== THE TASK ==
Send back the entries below exactly as they appear.

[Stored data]
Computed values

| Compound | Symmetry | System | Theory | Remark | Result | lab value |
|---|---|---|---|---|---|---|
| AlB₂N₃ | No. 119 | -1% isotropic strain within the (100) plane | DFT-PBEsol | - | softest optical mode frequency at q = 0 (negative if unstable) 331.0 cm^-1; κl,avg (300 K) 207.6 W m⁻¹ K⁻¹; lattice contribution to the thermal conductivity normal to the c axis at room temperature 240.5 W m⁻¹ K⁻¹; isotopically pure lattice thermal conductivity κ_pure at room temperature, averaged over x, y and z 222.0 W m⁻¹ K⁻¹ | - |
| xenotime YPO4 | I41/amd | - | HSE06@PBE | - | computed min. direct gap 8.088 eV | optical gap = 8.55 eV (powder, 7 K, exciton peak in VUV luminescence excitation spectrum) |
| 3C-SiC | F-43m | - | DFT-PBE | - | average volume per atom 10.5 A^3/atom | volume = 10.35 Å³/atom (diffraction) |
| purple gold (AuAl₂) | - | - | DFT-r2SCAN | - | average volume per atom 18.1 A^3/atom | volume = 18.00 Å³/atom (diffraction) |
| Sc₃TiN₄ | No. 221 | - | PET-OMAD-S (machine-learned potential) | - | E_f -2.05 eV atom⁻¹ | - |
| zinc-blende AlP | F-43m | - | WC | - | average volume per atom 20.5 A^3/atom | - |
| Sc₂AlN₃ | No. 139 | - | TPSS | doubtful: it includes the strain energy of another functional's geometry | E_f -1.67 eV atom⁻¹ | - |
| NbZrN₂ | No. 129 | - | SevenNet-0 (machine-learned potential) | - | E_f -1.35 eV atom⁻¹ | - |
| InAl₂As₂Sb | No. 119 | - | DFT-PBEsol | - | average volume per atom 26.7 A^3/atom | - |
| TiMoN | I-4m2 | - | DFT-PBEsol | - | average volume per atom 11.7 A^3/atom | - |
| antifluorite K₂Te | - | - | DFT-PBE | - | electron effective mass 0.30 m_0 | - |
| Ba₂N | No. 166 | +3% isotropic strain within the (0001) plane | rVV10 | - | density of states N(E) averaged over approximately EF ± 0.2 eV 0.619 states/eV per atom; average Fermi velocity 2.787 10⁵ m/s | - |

== EXERCISE RESULT ==
Computed values

| Compound | Symmetry | System | Theory | Remark | Result | lab value |
|---|---|---|---|---|---|---|
| AlB₂N₃ | No. 119 | -1% isotropic strain within the (100) plane | DFT-PBEsol | - | softest optical mode frequency at q = 0 (negative if unstable) 331.0 cm^-1; κl,avg (300 K) 207.6 W m⁻¹ K⁻¹; lattice contribution to the thermal conductivity normal to the c axis at room temperature 240.5 W m⁻¹ K⁻¹; isotopically pure lattice thermal conductivity κ_pure at room temperature, averaged over x, y and z 222.0 W m⁻¹ K⁻¹ | - |
| xenotime YPO4 | I41/amd | - | HSE06@PBE | - | computed min. direct gap 8.088 eV | optical gap = 8.55 eV (powder, 7 K, exciton peak in VUV luminescence excitation spectrum) |
| 3C-SiC | F-43m | - | DFT-PBE | - | average volume per atom 10.5 A^3/atom | volume = 10.35 Å³/atom (diffraction) |
| purple gold (AuAl₂) | - | - | DFT-r2SCAN | - | average volume per atom 18.1 A^3/atom | volume = 18.00 Å³/atom (diffraction) |
| Sc₃TiN₄ | No. 221 | - | PET-OMAD-S (machine-learned potential) | - | E_f -2.05 eV atom⁻¹ | - |
| zinc-blende AlP | F-43m | - | WC | - | average volume per atom 20.5 A^3/atom | - |
| Sc₂AlN₃ | No. 139 | - | TPSS | doubtful: it includes the strain energy of another functional's geometry | E_f -1.67 eV atom⁻¹ | - |
| NbZrN₂ | No. 129 | - | SevenNet-0 (machine-learned potential) | - | E_f -1.35 eV atom⁻¹ | - |
| InAl₂As₂Sb | No. 119 | - | DFT-PBEsol | - | average volume per atom 26.7 A^3/atom | - |
| TiMoN | I-4m2 | - | DFT-PBEsol | - | average volume per atom 11.7 A^3/atom | - |
| antifluorite K₂Te | - | - | DFT-PBE | - | electron effective mass 0.30 m_0 | - |
| Ba₂N | No. 166 | +3% isotropic strain within the (0001) plane | rVV10 | - | density of states N(E) averaged over approximately EF ± 0.2 eV 0.619 states/eV per atom; average Fermi velocity 2.787 10⁵ m/s | - |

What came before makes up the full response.